By: Mass Communication Specialist 1st Class Anna-Liesa Hussey, Navy Office of Community Navy Office of Community Outreach
Special to the UCBJ
PENSACOLA, Fla. – Lt. Cmdr. Kevin Furst, a native of Cookeville, Tennessee, is serving at the Information Warfare Training Command (IWTC) at Corry Station in Pensacola, Florida.
As the executive officer at IWTC, Furst is serving among the future generation of information warfighters.
Furst joined the Navy 12 years ago.
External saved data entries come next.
SiSn (No. 8) was studied in PBE, where its shortest interatomic distance involving Sn equals 2.725 Å.
ZnSnO3 (Cm) was studied in PBE, where its shortest interatomic distance involving Sn equals 1.936 Å.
First-principles data

Task: estimate the B2GP-PLYP-D3(BJ)//ωB97X-D3(BJ) result for gaseous Mo(NtBu)F⁺ (triplet, cation of: (tert-butylimido)fluoromolybdenum) (remark: the singlet is spin-contaminated, so the true gap is probably about twice this; spin-contaminated).
Answer: ΔE(triplet → singlet) excluding zero-point energy 0.08 eV

Task: estimate the B2GP-PLYP-D3(BJ)//ωB97X-D3(BJ) result for gaseous MoO2(acac)⁻ (triplet, anion of: (acetylacetonato)dioxomolybdenum) (remark: the singlet is spin-contaminated, so the true gap is probably about twice this; a ground state's spin is unsure).
Answer: ΔE(triplet → singlet) excluding zero-point energy 0.03 eV

Task: estimate the B2GP-PLYP-D3(BJ)//ωB97X-D3(BJ) result for gaseous ZrH2 (name: zirconium dihydride) (remark: the singlet is spin-contaminated, so the true gap is probably about twice this).
Answer: ΔE(triplet → singlet) excluding zero-point energy 0.12 eV

Task: estimate the r2SCAN-D4//ωB97X-D3(BJ) result for gaseous CF2=CH⁺ (triplet, cation of: 2,2-difluorovinyl radical) (remark: a ground state's spin is unsure).
Answer: ΔE(triplet → singlet) excluding zero-point energy 0.19 eV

r2SCAN gives tetragonal ZrCd₃ in I4/mmm, No. 139 (keeping the ZrAl₃ lattice) a density of states within about 0.2 eV of the Fermi energy of 0.588 states/eV per atom.

MACE-MPA-0+D3(BJ) (machine-learned potential) predicts that Al4Se3S in P3m1 (+0.8% biaxial strain in the (0001) plane) has an energy relative to the unstrained structure of 1.076 meV atom⁻¹ and an avg. in-plane stress (+ = tension) of 0.870 GPa.

HSE06@PBE gives monoclinic WGe₂SiO₈ in C2, No. 5 a calculated min. direct gap of 2.968 eV.

r2SCAN predicts that orthorhombic GeSi₂C₂Sn in Imm2, No. 44 has a density of states within about 0.2 eV of the Fermi energy of 0.228 states/eV per atom.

Simulation summary

| Compound | Space group | Functional | Remark | Energy of mixing from Ta2Se and Ta2S in the P4/nmm structure [meV/atom] |
|---|---|---|---|---|
| Ta<sub>4</sub>SeS | Imma, #74 | mBEEF | doubtful: it includes the strain energy of another functional's geometry | -5.814 |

Today, Furst serves as a cryptologic warfare officer.
“I had a college professor that was a mentor of mine and he mentioned that if you wanted to get into intelligence, the military was a good route to begin that path,” said Furst. “The more I looked into joining the Navy, the more I became interested in serving my country.”
According to Furst, the values required to succeed in the Navy are similar to those found in Cookeville.
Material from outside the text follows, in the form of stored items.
Simulation summary

CW (space group P6̄m2), suspended 0.6 nm diameter [21̄1̄0]-oriented nanowire, 8-atom W₄C₄ repeat unit
functional: DFT (r2SCAN)
remark: not checked against measurements
energy per atom relative to the bulk crystal at 0 K: 1.735 eV per atom
excess energy normalized by the nominal surface area at 0 K: 4.02 J m⁻²

Al₃Sc (space group Pm3̄m), self-supporting film (orientation (111), thickness 1.89 nm), 8 monolayers
functional: RPBE on rescaled r2SCAN geometries
remark: not checked against measurements
energy per atom relative to the bulk crystal at 0 K: 0.127 eV per atom
excess energy normalized by the nominal surface area at 0 K: 1.10 J m⁻²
DFT results

We ran r2SCAN on Al2PdSe3 (Cc) and found that its G is 17 GPa and its E-modulus is 46 GPa.
We ran derived from the study of a defect (r2SCAN, against HSE06's band edges), and from the study of self-trapping (r2SCAN, with the carrier's self-interaction removed) on Sn3Zr3MgO13 (P63) and found that its energy change on substituting a proton for a hole is -1.92 eV.
When Ag4Pt5B (P31m) is calculated with r2SCAN, the G is 55 GPa and the E-modulus is 151 GPa.
We ran r2SCAN on Re2Ta3Mg2Na (P4/mmm) and found that its V/N is 19.6 Å^3/atom.
We ran r2SCAN+rVV10 on hexagonal CdCsCl3 (P63/mmc) and found that its net magnetization is 0.00 μB per atom.
When Cs2Ba2SrO4 (P-3m1) is calculated with G₀W₀@r2SCAN, the calculated Eg,dir − Eg (G0W0, no excitonic effects) is 0.19 eV.
When Zr7Mg2C3N6 (P-31m) is calculated with PBEsol, the net magnetization is 0.00 μB per atom.
We ran r2SCAN+rVV10 on the (103) surface of Ru2ZnSn (P4/mmm) and found that its specific surface energy is 1.96 J/m².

r2SCAN run on Na₂Ga₂Se₃Te in C2, No. 5 finished: effective mass of electrons = 0.24 m₀
MS1 run on strontium lutetium tungsten oxide (Sr₂LuWO₆) in C2/m, No. 12, +2.25% shear strain between [100] and [010] finished: average DOS within approximately ±0.2 eV of the Fermi level = 0.348 states/eV per atom
LDA (VWN) run on Pb₂MgS₂Se in P3̄m1, No. 164, on the lattice of Pb2CdS2Se finished: calculated electronic band gap = 0.50 eV
r2SCAN run on Ta2O5 in Pmmn, +1.6% biaxial strain in the (100) plane (remark: doubtful: two programs disagree under PBEsol) finished: minimum first-shell distance around O = 1.838 Å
First-principles data

[r²SCAN on HSE06 geometries] α-quartz SiO2, Au_Si, charge -2, spin 1/2, about C1 symmetry, nucleus: O with 2 Si at 1.59 to 1.64 Å, 4.73 Å from the atom with the most spin: ¹⁷O NQCC = -5.08 MHz, local spin population from Voronoi analysis = 0.007 electrons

“I was an exchange student during my senior year,” said Furst. “I learned to live in a new environment, adapt to be comfortable and resilient to change and uncertainty, and these lessons have allowed me to be flexible during my Navy career,”
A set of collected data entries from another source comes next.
According to LAK, CdMn<sub>2</sub>Br<sub>6</sub> (P-31m, No. 162) (remark: doubtful) has a direction-averaged hole mass m<sub>h</sub> (harmonic mean) of 1.069 m_e.
According to r²SCAN, stannite Ag2CdGeSe4 (I-42m) (remark: doubtful: the gap is so narrow that the bands may be inverted) has a direction-averaged hole mass m<sub>h</sub> (harmonic mean) of 0.140 m_e.
At the r²SCAN level, Cs<sub>2</sub>Ni<sub>3</sub>Te<sub>4</sub> (Fmmm, No. 69) (remark: doubtful) shows a direction-averaged hole mass m<sub>h</sub> (harmonic mean) of 0.796 m_e.
At the r2SCAN+D3(BJ) level, Mg<sub>2</sub>Zn<sub>3</sub>SSe<sub>4</sub> (Imm2, No. 44) shows a direction-averaged hole mass m<sub>h</sub> (harmonic mean) of 0.489 m_e.
According to r²SCAN, Cd<sub>5</sub>HgS<sub>3</sub>Te<sub>3</sub> (Cm, No. 8) has a direction-averaged hole mass m<sub>h</sub> (harmonic mean) of 0.244 m_e.
According to r2SCAN+D3(BJ), Hf<sub>2</sub>Zr<sub>2</sub>SnS<sub>10</sub> (C2/m, No. 12) has a direction-averaged hole mass m<sub>h</sub> (harmonic mean) of 0.838 m_e.
According to PBEsol+D3(BJ), Ba<sub>4</sub>SrAu<sub>2</sub>O<sub>8</sub> (I4/mmm, No. 139) has a direction-averaged hole mass m<sub>h</sub> (harmonic mean) of 1.629 m_e.
At the r²SCAN level, RbKMn<sub>2</sub>Cl<sub>6</sub> (Cmmm, No. 65) (remark: doubtful) shows a direction-averaged hole mass m<sub>h</sub> (harmonic mean) of 0.651 m_e.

Task: estimate the DFT (r2SCAN) result for the Ba-Y-Pt compound BaYPt (P4/nmm, No. 129).
Answer: heat of formation -0.83 eV per atom

Q: What does DFT (r2SCAN) give for Sr3Ge4 (Immm)?
A: The heat of formation is -0.61 eV per atom.

Task: estimate the DFT (r2SCAN) result for the Y-Pd-Sn compound Y$_2$PdSn (P2$_1$/m, No. 11).
Answer: heat of formation -0.90 eV per atom

Task: estimate the r2SCAN+U result for TiVO$_4$ (titanium vanadium oxide) (Cmmm, No. 65).
Answer: heat of formation -2.86 eV per atom

Q: What does DFT (r2SCAN) give for In (I41/acd)?
A: The heat of formation is 0.03 eV per atom.

Task: estimate the DFT (r2SCAN) result for the Zr-Ru-Ga compound Zr$_6$Ru$_7$Ga$_{16}$ (Fm$\bar{3}$m, No. 225).
Answer: heat of formation -0.52 eV per atom

Task: estimate the DFT (r2SCAN) result for Ti4AuGaC2 (P-6m2).
Answer: heat of formation -0.79 eV per atom

Task: estimate the DFT (r2SCAN) result for IrSi64 (P-43m).
Answer: heat of formation 0.03 eV per atom

Q: What does r2SCAN+rVV10 give for C8H17N5O2 (P-1)?
A: The heat of formation is -0.30 eV per atom.

Q: What does DFT (r2SCAN) give for the Hf-Ti-In compound Hf$_3$Ti$_2$In$_3$ (P6$_3$/mcm, No. 193)?
A: The heat of formation is -0.24 eV per atom.

Q: What does DFT (r2SCAN) give for the Sr-Pd-Sn compound SrPd$_3$Sn$_2$ (P6/mmm, No. 191)?
A: The heat of formation is -0.67 eV per atom.

Task: estimate the DFT (r2SCAN) result for Al$_3$Au$_2$NiZr$_2$Sc (Amm2, No. 38).
Answer: heat of formation -0.74 eV per atom

Task: estimate the r2SCAN+U+rVV10 result for RbKCoCl$_4$ (rubidium potassium cobalt chloride) (P2$_1$/m, No. 11).
Answer: heat of formation -1.75 eV per atom

Task: estimate the DFT (r2SCAN) result for the Li-Mg-Hg-Ga compound Li$_4$Mg$_2$HgGa (P$\bar{4}$m2, No. 115).
Answer: heat of formation -0.27 eV per atom

Task: estimate the DFT (r2SCAN) result for Nb2Ni3Zn (Fmmm).
Answer: heat of formation -0.19 eV per atom

Q: What does DFT (r2SCAN) give for CsCrH$_3$ (cesium chromium hydride) (P6$_3$/mmc, No. 194)?
A: The heat of formation is -0.17 eV per atom.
DFT results

trigonal In$_2$Cd$_2$Mg$_4$Te [P$\bar{3}$m1] by r2SCAN → width of the spectral range with hyperbolic behavior 0.00 eV, CIE 1976 a,b chroma 1, L* value 92, CIELAB a* -1, CIELAB yellow-blue coordinate b* 0.00, minimum ħω_p over polarizations 3.81 eV
NiGe2 [Cmce] by r2SCAN → width of the spectral range with hyperbolic behavior 0.00 eV, CIE 1976 a,b chroma 2, L* value 80, CIELAB a* -2, CIELAB yellow-blue coordinate b* 0.00, minimum ħω_p over polarizations 3.82 eV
Simulation summary

formula & space group & system & theory & result \\
\hline
Ti$_{3}$Se$_{5}$Te & R3, no. 146 & - & N12 & calculated band gap 0.00 eV \\
lithium metaantimonate & R-3c, no. 167 & - & r2SCAN & bulk modulus 166 GPa \\
Sn3Br4I2 & P-3m1 & -1% biaxial strain in the (0001) plane & r2SCAN & calculated smallest direct gap 2.120 eV \\
Pb$_{2}$BiNbO$_{6}$ (lead bismuth niobium oxide) & C2/m, no. 12 & - & HSE06 & calculated smallest direct gap 2.862 eV \\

Computed values

crystal & symmetry & theory & lead of the lowest order, collinear or not, over parallel spins [meV per magnetic atom] \\
\hline
RuO(OH) & Pmn21 & r2SCAN meta-GGA & 0.0 \\
nickel manganese oxide Ni$_2$MnO$_4$ & Cmmm & r2SCAN+U & 75 \\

Crystal, Space group, Case, Method, Remark, Volume [Å³/atom], experiment
ScMg3, Pm-3m, -, DFT (PBE), -, 22.9, -
hexagonal ZnSc2GeO6, P-6m2, -, MACE-MPA-0 (machine-learned potential), -, 11.7, -
orthorhombic Pb3SnTe4, Cmmm, -, DFT (PBE), -, 34.8, -
trigonal ordered Ga0.5Al0.5N, P3m1, -1.2% biaxial strain in the (0001) plane, DFT (PBE), -, 11.0, -
WRuN, P4/nmm, +2.4% uniaxial strain along [100], DFT (r2SCAN), -, 11.6, -
orthorhombic NbW2MoSe8, Pmm2, -1.5% biaxial strain in the (010) plane, r2SCAN+D3(BJ), -, 20.3, -
wurtzite SnC, P63mc, -, SCAN, -, 16.1, -
trigonal S, P3_121, -, PBE+D3, -, 26.8, "S (Fddd): volume 25.76 Å³/atom (298 K, diffraction)"
Cr4MoCAs4, P3m1, -, SCAN, -, 12.8, -
orthorhombic Pb4SSeTe2, Pmm2, -1.6% biaxial strain in the (001) plane, PET-MAD-S 1.6 (machine-learned potential), -, 31.1, -
HfSi2N4, Pm, -, DFT (PBE), -, 12.4, -
monoclinic ordered Sn0.25Si0.75O2, C2/m, Cm order, DFT (PBEsol), -, 8.9, -
rhombohedral ordered AlP0.5As0.5, R3m, -, DFT (PBE), -, 22.2, -
rhombohedral Ni3Ag3Sn2, R3m, -, DFT (LDA), -, 14.8, -
PtS-type PtO, -, -, PET-MAD-S 1.6+D3(BJ) (machine-learned potential), -, 12.6, volume 12.34 Å³/atom (diffraction)
rhombohedral BiSbS3, R3m, +3% uniaxial strain along [1-100], vdW-DF-cx, -, 25.1, -
hexagonal ScMoC2, P6_3/mmc, -, DFT (PBEsol), -, 10.9, -
BaSrTi2O6, Amm2, +1.5% biaxial strain in the (001) plane, rigid-ion Morse (force field), doubtful, 12.6, -
rhombohedral Bi2Te3, R-3m, -1% biaxial strain in the (0001) plane, r2SCAN+rVV10, -, 34.8, unstrained Bi2Te3 (R-3m): volume 33.95 Å³/atom (diffraction)
tetragonal BaHI, P4/nmm, -, DFT (PBE), -, 30.2, volume 28.73 Å³/atom (diffraction)
In3GaSe3S, P3m1, -1% biaxial strain in the (0001) plane, PET-MAD-S 1.6+D3(BJ) (machine-learned potential), -, 27.0, -
WC-type NbN, P-6m2, -, DFT (PBEsol), -, 10.6, volume 10.44 Å³/atom (diffraction)
tetragonal SrSnO3, I4/mcm, -1.5% biaxial strain in the (100) plane, SevenNet-l3i5 (machine-learned potential), -, 13.5, unstrained SrSnO3 (Pnma): volume 13.07 Å³/atom (diffraction)
hexagonal Al2InGaS6, P-6m2, -, DFT (r2SCAN), -, 20.5, -
rhombohedral Sc6InN7, R-3m, -, PET-OMat-S (machine-learned potential), -, 11.7, -
TaSe2, P63/mmc, at 1 GPa, DFT (LDA), -, 20.4, TaSe2 (P63/mmc) at ambient pressure: volume 21.58 Å³/atom (diffraction)
super-tetragonal BiFeO3, -, +1.5% biaxial strain in the (001) plane, rev-vdW-DF2, -, 13.2, unstrained BiFeO3 (R3c): volume 12.48 Å³/atom (diffraction)
trigonal In5AlP2Sb4, P3m1, -, DFT (PBE), -, 31.9, -
cubic Si4Ge3C, P-43m, -1.5% biaxial strain in the (001) plane, r2SCAN+rVV10, -, 17.5, -
trigonal In6PAs3Sb2, P3m1, -, DFT (r2SCAN), -, 24.3, -
ScTiCu2, P4/mmm, -1.2% biaxial strain in the (001) plane, DFT (PBEsol), -, 15.1, -
rhombohedral ordered Sn0.25Si0.25Ge0.5, R3m, +2% biaxial strain in the (10-10) plane, PET-OMAD-S (machine-learned potential), -, 25.3, -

IWTC, one of Center for Information Warfare Training (CIWT)’s four training commands, provides schooling for the Navy and joint services in cryptologic, information systems and cyber functions, enabling optimal performance of information warfare across the full spectrum of military operations.
Headquartered in Pensacola, Florida, CIWT delivers trained information warfare professionals to the Navy and joint services, enabling optimal performance of information warfare across the full spectrum of military operations.
CIWT trains enlisted personnel and officers in all functions of information warfare covering fields ranging from military intelligence, cyberwarfare and information systems to electronic warfare and cryptologic operations throughout the scope of their Navy careers. CIWT trains more than 26,000 students annually, with an average of 3,700 students attending classes daily. CIWT constantly strives to modernize training taught using emerging technology and the Persistent Cyber Training Environment to train the next generation of information warfare professionals.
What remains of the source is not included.